I'm not quite sure if I understand your second suggestion. Isn't that what the article claims to circumvent? I read that as 'Firefox/Chrome already do not render these characters, unless they're all from the same subset' - and the 'apple.com' is presented as completely cyrillic (I don't know/understand that alphabet and might've missed either your point or misread the article).

Dylan16807 · on April 20, 2017

As far as I understand it the actual solution is that registries aren't supposed to let you buy a domain that looks like an existing domain. But that's broken?

And this domain isn't made of mixed characters.

ko27 · on April 20, 2017

Update your Chrome

runeks · on April 20, 2017

There are no updates to Chrome for iPad in the App Store, and it looks like this: http://i.imgur.com/JjR5evp.jpg

averagewall · on April 20, 2017

Do unicode URLs actually provide any real value?

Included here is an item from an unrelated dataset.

Within r²SCAN+D3, SrM in P6₃/mmc (remark: D3 may have made this false) is found to have a total magnetic moment per atom of 0.6 μ_B/atom. In experiments on it, the saturation moment per atom is 0.644 μB (magnetoplumbite). delafossite copper(I) chromite was studied in PBE0 (remark: in its own antiferromagnetic order), where its total magnetic moment per atom equals 0.0 μ_B/atom. Fe2Mo3O8 in P63mc was studied in r²SCAN (remark: in its own antiferromagnetic order), where its total magnetic moment per atom equals 0.0 μ_B/atom. ScOs2 in P63/mmc was studied in GGA-PBEsol, where its total magnetic moment per atom equals 0.0 μ_B/atom. infinite-layer LaNiO₂ was studied in revPBE (remark: in its own antiferromagnetic order), where its total magnetic moment per atom equals 0.0 μ_B/atom. K₂Mn(SO₄)₂·2H₂O in P1̄ was studied in rev-vdW-DF2 (remark: in its own antiferromagnetic order), where its total magnetic moment per atom equals 0.0 μ_B/atom. Within r²SCAN0, La5Ge3 in P63/mcm is found to have a total magnetic moment per atom of 0.2 μ_B/atom. Within r²SCAN+D3, elemental chromium in Im3̄m (remark: in its own antiferromagnetic order) is found to have a total magnetic moment per atom of 0.0 μ_B/atom. skutterudite CeRu₄Sb₁₂ was studied in HSEsol, where its total magnetic moment per atom equals 0.0 μ_B/atom. Within PBE+D3, LaCoGe₃ in I4mm is found to have a total magnetic moment per atom of 0.0 μ_B/atom. β-sodium ferrite was studied in revPBE+D3 (remark: in its own antiferromagnetic order), where its total magnetic moment per atom equals 0.0 μ_B/atom. In experiments on NaFeO2 (R-3m), the saturation moment per atom is 1.25 μB (in a saturating field, pulsed-field magnetization to 25 T). B2 TiCo was studied in r²SCAN, where its total magnetic moment per atom equals 0.4 μ_B/atom. Within LDA, iron disilicide in Cmce is found to have a total magnetic moment per atom of 0.0 μ_B/atom. SmCrO3 in Pnma was studied in HSE06+D3 (remark: in its own antiferromagnetic order; 4f moments left out), where its total magnetic moment per atom equals 0.0 μ_B/atom. barium manganese trioxide in P6₃mc was studied in PBE+U (remark: in its own antiferromagnetic order), where its total magnetic moment per atom equals 0.0 μ_B/atom. Within vdW-DF2, europium orthophosphate in P2₁/c is found to have a total magnetic moment per atom of 1.0 μ_B/atom. Within revPBE, D022 vanadium trialuminide is found to have a total magnetic moment per atom of 0.0 μ_B/atom. α-samarium metal in R3̄m was studied in HSE (remark: in its own antiferromagnetic order; 4f moments left out), where its total magnetic moment per atom equals 0.0 μ_B/atom. Within optB88-vdW, B2 ScIr in Pm3̄m is found to have a total magnetic moment per atom of 0.0 μ_B/atom. α-lithium iridate in C2/m was studied in GGA-PBEsol (remark: in its own antiferromagnetic order), where its total magnetic moment per atom equals 0.0 μ_B/atom. Within HSEsol, rock salt gadolinium monoarsenide (remark: in its own antiferromagnetic order) is found to have a total magnetic moment per atom of 0.0 μ_B/atom. MnGeAs2 in I-42d was studied in PBE0 (remark: in its own antiferromagnetic order), where its total magnetic moment per atom equals 0.0 μ_B/atom. ThMn12-type titanium dodecaberyllide was studied in PBE0, where its total magnetic moment per atom equals 0.0 μ_B/atom. Rh₂Si in Pnma was studied in LDA, where its total magnetic moment per atom equals 0.0 μ_B/atom.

Every web user must be already used to typing Latin characters because so many major websites use them. So nobody would be excluded by that. Whereas, any non-Latin character is going to be nearly impossible for most of the world to enter.

A particularly terrible language is Chinese where most old people can't type the characters even though they can type Latin letters. That's because you have to deliberately invest time to sit down and learn an input method which is a non-trivial endeavor that takes weeks of effort and old people just aren't going to go back to school for that.

pilif · on April 20, 2017

> Do unicode URLs actually provide any real value?

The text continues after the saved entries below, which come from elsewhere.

First-principles data

Compound; Symmetry; System; Functional; Electronic density of states near the Fermi level (within about 0.2 eV) [states/eV per atom]
TiZrC2; No. 123; -; rev-vdW-DF2; 0.156
TaMoS4; -; nanosheet, -1.6% in-plane biaxial strain; WC; 0.474
Sb2AlP3; No. 156; -; DFT (PBE); 0.088
Au3Cu3Sn2; P-6m2; +1% biaxial strain in the (0001) plane; DFT-LDA; 0.269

yes. Not everybody speaks english.

>Every web user must be already used to typing Latin characters because so many major websites use them.

s/web user/existing web user/

Unicode domains are one more piece required for the net to be as inclusive as possible.

dgroshev · on April 20, 2017

On the other hand, unicode domains may lead to balkanization of the net. How would you even type in something like борщ.рф (and before you ask, you can easily translate its contents using Google Translate after entering the URL)? And everyone, just everyone in Russia is already capable of typing in stuff in ASCII. So the upside is small and diminishing (more people learn English over time and that's a beautiful thing), and the downside is the reversal of the unification effect that Internet had. I'm pretty sure it's not an obvious choice.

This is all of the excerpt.